In this weekend's Age newspaper, there was a short article about blurbs on books - in one of those twists of language, a blurb in the US is where someone (hopefully famous) is quoted on the cover of your book saying how wonderful it is. In Australia, the blurb is more commonly the stuff on the back of the cover about the story that is supposed to entice you to buy it, or at least open it and read the first page or two. US publishers call this flap or back cover copy, although I did a quick check on Google and all terms seem interchangeable, and you can add "pull quote" to the mix, too!
The question is: who believes these little quotes anyway? The article by William Leith is about being an author who is asked to find his own famous authors to "blurb" his book. His first reaction is to ask who reads these things anyway and, more importantly, who believes them? Doesn't it just mean the author has a famous friend or two? Other questions arise. Did the quoter actually read the book? Were they paid to say what they did? Did they really mean it?

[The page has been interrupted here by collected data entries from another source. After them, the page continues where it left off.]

| crystal | symmetry | system | theory | remark | result | observed |
|---|---|---|---|---|---|---|
| Cr$_3$N | P312, No. 149 | neutral Cr vacancy (V$_{Cr}$), 24 atoms/cell | r2SCAN | - | mean radial displacement of the defect's first coordination shell (positive outward) -0.040 Å; greatest distance moved by any host atom 0.189 Å | - |
| Ir$_3$VY$_2$ | R$\bar{3}$m, No. 166 | Ta-on-vanadium substitution (Ta$_{V}$), 1 out of 4 | PET-OMAD-S (machine-learned potential) | - | energy of substitution -0.20 eV | - |
| Y3Ru3Ga8 | C2/m | - | r2SCAN | - | length of lattice vector a 13.17 Å; b-axis length 9.675 Å; unit cell dimension c 4.166 Å | - |
| Zn2STe | I-42d | - | SG4 | - | C$_{44}$ 38.68 GPa; Poisson's ratio (Hill) 0.308; polycrystalline P-wave velocity 4.364 km/s; transverse wave speed c$_T$ in a polycrystalline solid 2.299 km/s; Debye temperature from elastic constants 268.6 K | - |
| AgNCO | Cmcm, No. 63 | - | HSEsol | - | calculated widest band gap in the vicinity of the Fermi level 3.112 eV; calculated highest occupied to lowest unoccupied eigenvalue gap 3.112 eV | optical gap 4.0 eV (optical) |
| Sn$_3$In$_5$ | P4/mmm, No. 123 | Si-on-In substitution (Si$_{In}$) (site 1 of 3), 1 out of 20 | r2SCAN+SOC | - | mean density of states in a window of roughly ±0.4 eV centred on E$_F$ 0.461 states/eV per atom | - |
| Ti3N | R-3c | - | PET-MAD-S 1.6 (machine-learned potential) | - | volume 13.8 Å^3/atom | - |
| AlNiRuMg | F$\bar{4}$3m, No. 216 | - | SevenNet-l3i5 (machine-learned potential) | - | lowest optical-branch frequency at the BZ center (negative for an imaginary mode) 177.5 1/cm | - |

It reminded me of a class on low-cost marketing I taught in Hong Kong last year for Women in Publishing. I had a wide range of people attending, many of whom had nothing to do with writing or selling books! But it led to some fascinating discussions about marketing, one of which was about the value of testimonials, either on your website or on your general advertising (or book). Initially, my comment was that I rarely believed them myself, so they weren't something I would use in my marketing, but the majority of participants disagreed with me.
Many said they did take notice of testimonials, and did believe they were genuine. The cynical side of me kept thinking of those before-and-after photos and smiling women saying "Your weight loss cream really did help me!". But as our discussion went on, it became clear to me that there are several major factors in using testimonials or quotes. One is about who says or writes the recommendation. Obviously, someone famous is a great start, or someone known as an expert in that area.
It's also about what they say. Does the testimonial sound genuine? Does it say specific things that relate to the product and show the person did use it, or read it? Or is the quote so generic that it's meaningless - "This was great!". Even quotes from published book reviews can be manipulated. The whole review might be quite critical, picking out a number of faults with the book, with one complimentary sentence. That sentence is easily extracted and used for promotional purposes.
The most recent examples of cover quotes that I've seen were on the second book in Suzanne Collins' The Hunger Games: Catching Fire. On the front cover was "The Hunger Games is amazing - Stephenie Meyer". Personally, that would put me off the books! But the millions of readers who love the Twilight series would be fine with it. On the back cover was a quote from Stephen King - "Constant suspense - I couldn't stop reading" and from a review in The Times - "Bare-knuckle adventure of the best kind".
I'm interested to know how others perceive this quoting/blurbing industry. Do you take any notice at all of quotes on covers? Do you believe them? Do you believe the person quoted has actually read the book? With testimonials for other kinds of products, what is your opinion of them? Are they credible? If so, why? If not, why not?
And if I can get Johnny Depp to provide a cover quote for my next Littlest Pirate picture book, would it make you more likely to buy it?